Right now, it's blowing about 20 knots on the beam and we are making about 8 knots of boat speed. Making good time! By this time tomorrow we will be in the Strait of Juan de Fuca and in cell phone range. I guess it's back to civilization. Since April 1st of this year I have sailed about 8000 nautical miles at sea. I think that's enough for a while. Strangely I'm not really burnt out on the whole thing, it just isn't holding that magic for me that it used too. I never thought I'd say that, but there you have it.

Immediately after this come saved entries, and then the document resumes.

Simulation summary

With r2SCAN meta-GGA, we obtain for a random alloy of Y5Si2.25Sn0.75 in P63/mcm a volume per atom of 26 A^3/atom.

Computed values

| crystal | method | remark | result |
|---|---|---|---|
| CuPd(110) on calcite-type CaCO3(10−14) | r2SCAN+rVV10 | this method failed a lab check: a work of adhesion's change between two substrates | work of separation 0.720 J/m²; work of adhesion (at most twice the metal's surface energy) 0.721 J/m²; contact angle 129 degrees |
| InN(10-10)/Ta3N5(110) interface | r2SCAN+rVV10 | - | work of separation 2.64 J/m²; shortest distance across 2.07 Å; interface dipole -0.432 eV |
| Ir(111)/BaMg2Sb2(0001) interface | r2SCAN+rVV10 | this method failed a lab check: work of separation | work of separation 2.38 J/m² |
| RbHoO2(10-14)/rhombohedral Al2O3(11-23) interface | r2SCAN+rVV10 | - | work of separation 1.87 J/m²; shortest distance across 1.75 Å; interface dipole -2.25 eV |
| R-3m LaCuO2(11-20) on I41/amd BaCu2O2(112) | r2SCAN+rVV10 | - | work of separation 1.24 J/m²; shortest distance across 1.88 Å; interface dipole -1.44 eV |
| NaErS2(0001)/PbClF(001) interface, fit 2 | r2SCAN+rVV10 | - | work of separation 0.240 J/m²; shortest distance across 2.69 Å; interface dipole -0.381 eV |
| Ag(111)/CeO2(111) interface | r2SCAN+rVV10 | this method failed a lab check: work of separation | work of separation 0.898 J/m² |
| In(110)/PrHg(100) interface | r2SCAN+rVV10 | - | work of separation 2.24 J/m²; shortest distance across 3.22 Å; contact potential 0.848 eV |
| Fm-3m Ir(111) on Pnma TiSi(001) | r2SCAN+rVV10 | - | work of separation 4.66 J/m²; shortest distance across 2.29 Å; contact potential 1.58 eV |
| KNdTe2(10-14)/GaAs(110) interface | r2SCAN+rVV10 | - | work of separation 0.341 J/m²; shortest distance across 2.64 Å; interface dipole -0.723 eV |
| P4/mmm FeNi(001) on Pnma TiSi(110) | r2SCAN+rVV10 | - | work of separation 4.24 J/m²; shortest distance across 2.23 Å; contact potential 0.438 eV |
| Ir3Si(001)/Bi2Te3(0001) interface | r2SCAN+rVV10 | this method failed a lab check: work of separation | work of separation 2.46 J/m² |
| Ag(100)/Nb5Se4(110) interface, fit 2 | r2SCAN+rVV10 | - | work of separation 1.23 J/m²; shortest distance across 2.80 Å; contact potential 0.675 eV |
| Y2C(0001)/Cu3Al(001) interface | r2SCAN+rVV10 | - | work of separation 2.79 J/m²; shortest distance across 2.67 Å; contact potential -0.923 eV |
| NdS(100)/SmSF(001) interface | r2SCAN+rVV10 | this method failed a lab check: work of separation | work of separation 0.966 J/m² |
| ThS2(011)/BaSnO3(110) interface, fit 2 | r2SCAN+rVV10 | - | work of separation 1.94 J/m²; shortest distance across 2.13 Å; interface dipole 0.565 eV |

With HSE, we obtain for HfSnS2 [R-3m] a calculated band gap Eg of 0.00 eV.

With r²SCAN, we obtain for Fe4 Ga1 Ge1 Mn2 [Amm2, orthorhombic] a calculated band gap Eg of 0.00 eV.

With HISS, we obtain for a (110)-oriented surface of Ga4 Ir3 Pt1 [P4/mmm, tetragonal] (4.1 Å thick film) a calculated band gap Eg of 0.00 eV.

With r²SCAN+rVV10, we obtain for Mn1 Mo1 Sc2 [P4mm, tetragonal] a calculated band gap Eg of 0.00 eV.

Calculations on a (100)-oriented surface of Fr1 K2 Nb1 O4 [I-42m, tetragonal] (16.2 Å thick film) with HISS yield a calculated band gap Eg of 5.01 eV.

With HSE12+SOC, we obtain for a (110)-oriented surface of Ge4 Ir1 Rh1 [I41/amd, tetragonal] (4.2 Å thick film) a calculated band gap Eg of 0.00 eV.

With HISS, we obtain for the (11-20) surface of CaNiSi2 [P63/mmc] (3.8 Å film) a calculated band gap Eg of 0.00 eV.

With r²SCAN, we obtain for Ba2 Cu1 Ir1 O6 [I4/m, tetragonal] a calculated band gap Eg of 0.00 eV.

Calculations on Rb1 Sb2 Se4 [P-1, triclinic] with PBEsol+D3 yield a calculated band gap Eg of 1.17 eV.

With HSE, we obtain for Cu1 Se2 Y1 [P3m1, trigonal] a calculated band gap Eg of 2.13 eV.

With r²SCAN, we obtain for Br1 K1 O3 [R3m, rhombohedral] a calculated band gap Eg of 4.06 eV.

With PBE0, we obtain for Au1 Cs5 O2 Te1 [P4/mmm, tetragonal] a calculated band gap Eg of 2.91 eV.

First-principles data

| Compound | Symmetry | Case | Method | Remark | Result |
|---|---|---|---|---|---|
| As4Be2GeSn | I-4 | Sb_Sn defect | r2SCAN with HSE06 band edges | - | donor level (+/0) above Ev 0.97 eV; donor level (+/0) below Ec 0.33 eV |
| B6ScTa4(021) slab | Cmmm | Ta termination above Sc | r2SCAN | - | E_vac − EF 3.57 eV |
| DyRu2Si2 | I4/mmm | dilute P impurity | r2SCAN | it replaces Si; with a chemical potential of -1.92 eV for the replaced atom | solution energy relative to the elemental solute -2.73 eV |
| BeTe4Zn3 | P-43m | Be_Zn defect, under the most favorable growth conditions for the defect | r2SCAN+rVV10 with HSE06 band edges | - | defect formation enthalpy with the Fermi energy at midgap 0.04 eV |
| KLaNaNbO5 | P4/nmm | V_Na defect, under the most favorable growth conditions for the defect | r2SCAN with HSE06 band edges | - | defect formation enthalpy with the Fermi energy at midgap 0.58 eV |
| BiO6VZn2 | P-1 | - | r2SCAN | - | average volume per atom 13.0 A^3/atom |
| β-N4Si3 | P6_3/m | Si_N–H_i | HSE06 | - | metastable double acceptor level (-/2-) above Ev 3.99 eV; metastable double acceptor level (-/2-) below Ec 1.78 eV |
| O9Sr3W2(10-2) slab | C2/c | O termination above O, from the bulk band edges | r2SCAN | - | ionisation energy 7.01 eV |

monoclinic BaSI in C2/m / r2SCAN+rVV10 / a-axis hole mass mh,a 0.63 m_0 / hole effective mass along the b axis 1.4 m_0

DFT results

| crystal | symmetry | system | lab value | functional | remark | result |
|---|---|---|---|---|---|---|
| Sc₂Pt₃Si₂ | - | (010)-oriented slab, with a thickness of about 13 Å | - | r²SCAN | - | DOS near EF (about ±0.2 eV) 0.374 states/eV per atom |
| GeSb₂Se₄ | R3m | Se_Ge⁰, 28-atom cell, chemical potentials of the pure elements | - | rev-vdW-DF2 | - | defect formation enthalpy ΔHf 1.19 eV |
| willemite-II Si₃N₄ | - | Oᵢ⁰, 28-atom supercell | undoped Si3N4 (amorphous): band gap = 5.0 eV (approximate value) | HSE06@PBE | - | calculated widest gap in the density of states around EF 4.866 eV; calculated HOMO-LUMO energy gap ΔEHL 4.866 eV |
| InGa₃SeS₃ | P3m1 | V_Se⁰, 32-atom supercell | - | PBE+D3(BJ) | - | average outward displacement of the defect's nearest neighbors -0.214 angstrom; greatest distance moved by any host atom 0.221 angstrom |
| Pb₃Cd₂Se₅ | C2/m | (010) slab, d_slab = 9.0 Å | - | HSEsol | - | calculated minimum vertical band gap 1.826 eV |
| Si₅GeN₈ | Pm | O_N (site 3 of 8), 1 out of 16 | - | MACE-MPA-0 (machine-learned potential) | - | ΔE_sub -1.80 eV |
| Zr₅CN₄ | I4/mmm | - | - | SevenNet-l3i5 (machine-learned potential) | without LO-TO splitting | highest optical phonon frequency at Γ 518 cm-1 |
| Tl₂BrCl | P4/mmm | - | - | GGA-PBEsol | - | theoretical density 6.498 g/cm³; avg. NN distance rNN 3.223 angstrom; average distance from Br to its 6 nearest neighbors 3.223 angstrom; average distance from Cl to its 6 nearest neighbors 3.223 angstrom |
| PtSn4 | Ccce | (001) surface, 6.4 Å film | - | GGA-PBEsol | - | surface energy 0.76 J m⁻² |
| In₂Te₃ | Imm2 | - | In2Te3 (F-43m): volume = 35.18 Å³/atom (diffraction) | GGA-PBE | - | mean atomic volume 38.1 Å³/atom |
| HfO₂ | Pbca | (001) slab, d_slab = 5.1 Å | HfO2 (phase not stated): electron affinity = 2.7 eV | LDA | - | electron affinity χ 4.64 eV |
| InGaAlP₃ | Cm | (010) slab, d_slab = 4.0 Å | - | GGA-PBE | - | surface energy 0.56 J m⁻² |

Well it's getting to be that time where we all gather in the salon and watch a bit of TV and Randy cooks dinner, then I get on the SSB and talk to my friend on Mulan, we watch more TV, then hit the sack. Tonight we will reef the main and mizzen before it gets dark, so we don't have to do it in the dark of the night were it to get stinky. We are almost there!
Brad
Answer:
C, eh, N, eh, D, eh
(joke courtesy of Dave)
That reminds me, Dave told me a little lymeric. Here's how it goes:
There once was a man from Nantucket, who's Di.........ok, maybe that one isn't appropriate.